The Writer as an Outsider
24th March 2022
‘As writers, we are all anthropologists, observing the natives and commenting on their customs. As writers, we can tap into that feeling of being an outsider in order to document the human soul.’
Dr Sanjida O’Connell on the Royal Literary Fund’s podcast, talking about the writer as an outsider.
Virginia Woolf wrote, ‘For a long while I have believed…that in every generation there are a few souls, call them lucky or cursed, who are simply born not belonging, who come into the world semi-detached…without strong affiliation to family or location or nation or race.’
I’ve long believed that too, and that I was one of these people; not because I was born that way, but because of how I was brought up. My three parents were from Dacca, in Bangladesh; Cork, in Ireland, and Belfast, in Northern Ireland. They were Muslim, Catholic and Protestant. When I was a child, we moved frequently, changing continents, countries, regions. I went to a Nigerian school, where I was one of the few children who wasn’t African; an all-Welsh speaking school when I do not know a single word of Welsh, and a further nine schools were I was the only person who wasn’t white. I was a double-edged outsider – mixed-race Irish, where even in Ireland, the place I thought I belonged, none of the residents believed I did.
Growing up, I struggled to find my place in the world: Who was I? Where was I from? I had no home, race, tribe, religion, people or nation I could point to and categorically say: There, that is me, they are mine. Being an outsider, though, I have come to realise, is a gift. It allows me to observe others, both with a surfeit of empathy, as well as a measure of dispassion. As Simone de Beauviour wrote, ‘In every society, the artist or writer remains an outsider.’ I studied anthropology as part of my degree in zoology, learning about the Kung bush people of the Kalahari, the Hadza of Tanzania and the Himba of Namibia. But as writers, we are all anthropologists, observing the natives and commenting on their customs. As writers, we can tap into that feeling of being an outsider in order to document the human soul.
And whilst not everyone is born or brought up as an outsider, it is both a contradiction and yet a universal truth that most, if not all of us, will at some point feel that we do not belong, or that we have been left out, even if it is as seemingly small as being excluded from a conversation, or as astronomically large as being one third of the human race who do not have access to fresh water. As author, Elizabeth Day, writes, ‘I often find myself feeling as if I’m pressing my nose up against the window, looking at an untouchable group I cannot be part of.’
Although it’s a human need to belong, many of us, in ways both large and small, do not, and as a result, we champion ‘The Outsider’ in our stories. As Salman Rushdie writes in The Ground Beneath her Feet, why else would we celebrate ‘the non-belongers, the different ones, the outlaws, the freaks’?

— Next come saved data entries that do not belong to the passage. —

Relaxed structures from a DFT study of Ta on Ir's site at the 1/2⟨110⟩ edge dislocation in Ir (Fm-3m)

They can include metastable forms and reference structures, such as a clean host or a free molecule. Learned potentials proposed many of the starting structures, and made any amorphous part.

The defect in the dipole's cell (Ir743Ta), relaxed in PBEsol with the first 502 atoms held:
744
Lattice="42.242 0 0 0.0701 26.5451 2.3458 0 0 9.383" pbc="T T T"
Ir 19.674 1.133 0.743
Ir 16.853 1.278 0.72
Ir 14.026 1.4 0.69
Ir 28.224 7.383 0.734
Ir 30.926 7.353 0.733
Ir 33.63 7.372 0.733
Ir 36.332 7.435 0.734
Ir 25.526 7.457 0.736
Ir 39.026 7.532 0.736
Ir 22.84 7.565 0.741
Ir 41.702 7.654 0.747
Ir 30.897 0.72 0.81
Ir 33.708 0.748 0.805
Ir 28.086 0.762 0.802
Ir 36.507 0.834 0.788
Ir 25.286 0.861 0.784
Ir 22.484 0.992 0.763
Ir 39.303 0.955 0.769
Ir 42.103 1.085 0.75
Ir 20.177 7.7 0.76
Ir 2.107 7.796 0.775
Ir 17.555 7.863 0.803
Ir 4.707 7.96 0.83
Ir 7.276 8.044 0.896
Ir 9.841 8.022 0.949
Ir 12.414 8.031 0.931
Ir 14.977 8.009 0.867
Ir 6.8 3.602 1.431
Ir 9.733 3.622 1.377
Ir 12.665 3.618 1.392
Ir 26.747 3.003 1.547
Ir 23.969 3.109 1.533
Ir 37.836 3.08 1.538
Ir 21.181 3.238 1.515
Ir 40.616 3.198 1.523
Ir 1.162 3.329 1.503
Ir 18.383 3.382 1.49
Ir 3.962 3.468 1.474
Ir 15.565 3.534 1.456
Ir 26.924 9.634 1.507
Ir 29.598 9.582 1.502
Ir 32.273 9.576 1.502
Ir 34.949 9.616 1.505
Ir 24.257 9.728 1.515
Ir 37.622 9.698 1.511
Ir 40.283 9.813 1.522
Ir 0.686 9.95 1.541
Ir 21.604 9.854 1.529
Ir 32.251 16.246 1.454
Ir 27.051 16.293 1.478
Ir 29.657 16.252 1.456
Ir 34.857 16.272 1.474
Ir 24.436 16.409 1.514
Ir 37.472 16.372 1.509
Ir 21.813 16.566 1.547
Ir 29.52 2.937 1.554
Ir 32.292 2.931 1.555
Ir 35.063 2.984 1.55
Ir 18.97 10.005 1.554
Ir 13.737 10.248 1.623
Ir 16.351 10.158 1.589
Ir 19.172 16.71 1.567
Ir 8.284 5.759 2.011
Ir 11.192 5.761 1.983
Ir 14.15 5.728 2.069
Ir 30.959 18.503 2.138
Ir 17.116 5.632 2.23
Ir 5.264 5.703 2.182
Ir 25.824 18.547 2.247
Ir 28.391 18.484 2.179
Ir 33.528 18.474 2.174
Ir 36.094 18.517 2.24
Ir 30.916 5.138 2.314
Ir 25.435 5.249 2.306
Ir 28.178 5.171 2.312
Ir 33.652 5.159 2.313
Ir 36.393 5.227 2.308
Ir 39.138 5.327 2.3
Ir 22.684 5.359 2.296
Ir 41.892 5.447 2.288
Ir 19.923 5.49 2.277
Ir 2.424 5.579 2.26
Ir 28.289 11.823 2.272
Ir 30.942 11.795 2.265
Ir 33.597 11.81 2.27
Ir 25.635 11.898 2.285
Ir 36.253 11.873 2.282
Ir 22.99 12.017 2.301
Ir 38.904 11.98 2.296
Ir 20.355 12.164 2.323
Ir 23.235 18.714 2.306
Ir 20.597 18.867 2.339
Ir 21.048 25.434 2.341
Ir 18.241 25.573 2.321
Ir 17.726 12.317 2.352
Ir 29.523 25.076 2.418
Ir 32.396 25.071 2.42
Ir 35.229 25.132 2.395
Ir 26.69 25.154 2.39
Ir 23.864 25.29 2.364
Ir 38.052 25.254 2.368
Ir 29.635 14.025 3.025
Ir 32.262 14.019 3.023
Ir 27.004 14.073 3.048
Ir 34.894 14.053 3.044
Ir 26.686 0.806 3.139
Ir 35.109 0.785 3.143
Ir 23.885 0.924 3.119
Ir 37.904 0.892 3.124
Ir 40.702 1.019 3.105
Ir 21.08 1.062 3.099
Ir 18.266 1.205 3.077
Ir 15.44 1.345 3.052
Ir 26.874 7.415 3.08
Ir 29.575 7.362 3.079
Ir 32.278 7.357 3.079
Ir 34.981 7.399 3.079
Ir 24.181 7.507 3.083
Ir 37.68 7.48 3.08
Ir 21.505 7.63 3.094
Ir 40.367 7.59 3.086
Ir 0.788 7.722 3.104
Ir 18.86 7.777 3.123
Ir 3.413 7.877 3.145
Ir 37.529 14.145 3.074
Ir 24.372 14.179 3.08
Ir 21.742 14.33 3.109
Ir 19.109 14.479 3.132
Ir 19.435 21.139 3.143
Ir 29.49 0.733 3.153
Ir 32.305 0.725 3.155
Ir 16.264 7.949 3.179
Ir 5.994 8.019 3.209
Ir 13.695 8.034 3.247
Ir 36.879 20.834 3.233
Ir 25.017 20.865 3.222
Ir 22.2 21.005 3.166
Ir 8.557 8.041 3.273
Ir 11.129 8.018 3.297
Ir 28.017 20.781 3.396
Ir 33.872 20.767 3.407
Ir 30.95 20.757 3.455
Ir 8.262 3.624 3.741
Ir 11.193 3.619 3.722
Ir 19.783 3.308 3.849
Ir 2.56 3.398 3.836
Ir 5.374 3.54 3.803
Ir 16.979 3.456 3.82
Ir 14.134 3.597 3.773
Ir 28.261 9.602 3.85
Ir 30.936 9.573 3.847
Ir 33.611 9.59 3.849
Ir 30.954 16.247 3.798
Ir 25.744 16.341 3.842
Ir 28.356 16.264 3.81
Ir 33.552 16.252 3.807
Ir 36.164 16.313 3.837
Ir 30.906 2.926 3.9
Ir 28.134 2.964 3.897
Ir 33.677 2.951 3.899
Ir 36.449 3.028 3.89
Ir 25.36 3.052 3.886
Ir 39.225 3.137 3.877
Ir 22.576 3.172 3.871
Ir 42.009 3.262 3.859
Ir 25.59 9.676 3.856
Ir 36.286 9.652 3.853
Ir 22.928 9.787 3.867
Ir 38.954 9.752 3.861
Ir 20.285 9.927 3.886
Ir 41.608 9.879 3.876
Ir 17.659 10.085 3.916
Ir 38.783 16.446 3.872
Ir 23.126 16.487 3.878
Ir 20.495 16.641 3.904
Ir 17.845 16.773 3.92
Ir 20.944 23.258 3.926
Ir 18.154 23.39 3.906
Ir 15.043 10.213 3.953
Ir 35.338 22.936 3.996
Ir 26.57 22.961 3.989
Ir 23.743 23.113 3.952
Ir 38.165 23.075 3.957
Ir 29.488 22.9 4.053
Ir 32.415 22.896 4.056
Ir 9.744 5.763 4.33
Ir 6.777 5.737 4.43
Ir 12.648 5.752 4.35
Ir 15.676 5.691 4.517
Ir 29.673 18.494 4.498
Ir 32.246 18.492 4.493
Ir 24.061 5.301 4.647
Ir 37.765 5.274 4.65
Ir 21.305 5.423 4.634
Ir 40.514 5.385 4.641
Ir 1.031 5.513 4.623
Ir 3.833 5.646 4.58
Ir 18.526 5.561 4.604
Ir 29.616 11.803 4.613
Ir 32.269 11.797 4.612
Ir 34.925 11.836 4.621
Ir 26.962 11.855 4.624
Ir 37.58 11.921 4.634
Ir 24.311 11.953 4.638
Ir 27.109 18.498 4.558
Ir 34.81 18.48 4.551
Ir 24.535 18.626 4.624
Ir 37.382 18.587 4.618
Ir 29.547 5.148 4.66
Ir 32.284 5.142 4.66
Ir 26.807 5.205 4.655
Ir 35.022 5.188 4.657
Ir 40.225 12.045 4.651
Ir 21.671 12.089 4.657
Ir 19.04 12.241 4.683
Ir 16.41 12.382 4.713
Ir 21.922 18.794 4.672
Ir 19.265 18.933 4.693
Ir 25.277 25.217 4.721
Ir 36.641 25.188 4.726
Ir 39.46 25.323 4.703
Ir 22.454 25.363 4.698
Ir 19.644 25.504 4.677
Ir 16.84 25.638 4.656
Ir 28.104 25.104 4.752
Ir 30.959 25.069 4.769
Ir 33.817 25.09 4.755
Ir 19.675 1.132 5.434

My father was no stranger to being an outsider himself, given that he was originally a poverty-stricken orphan from Cork, then a Catholic priest preaching to the Yoruba in Nigeria, before becoming a Professor of Peace Studies in Yorkshire and father to four small children. When I was a teenager, flailing and failing to find my place he would quote Virginia Woolf to me: ‘As a woman, I have no country. As a woman, I want no country. As a woman, my country is the whole world.’
And I would add: As writers, our country is the whole world.
What do you think? Do writers need to be at least partly on the margins of society, community, culture?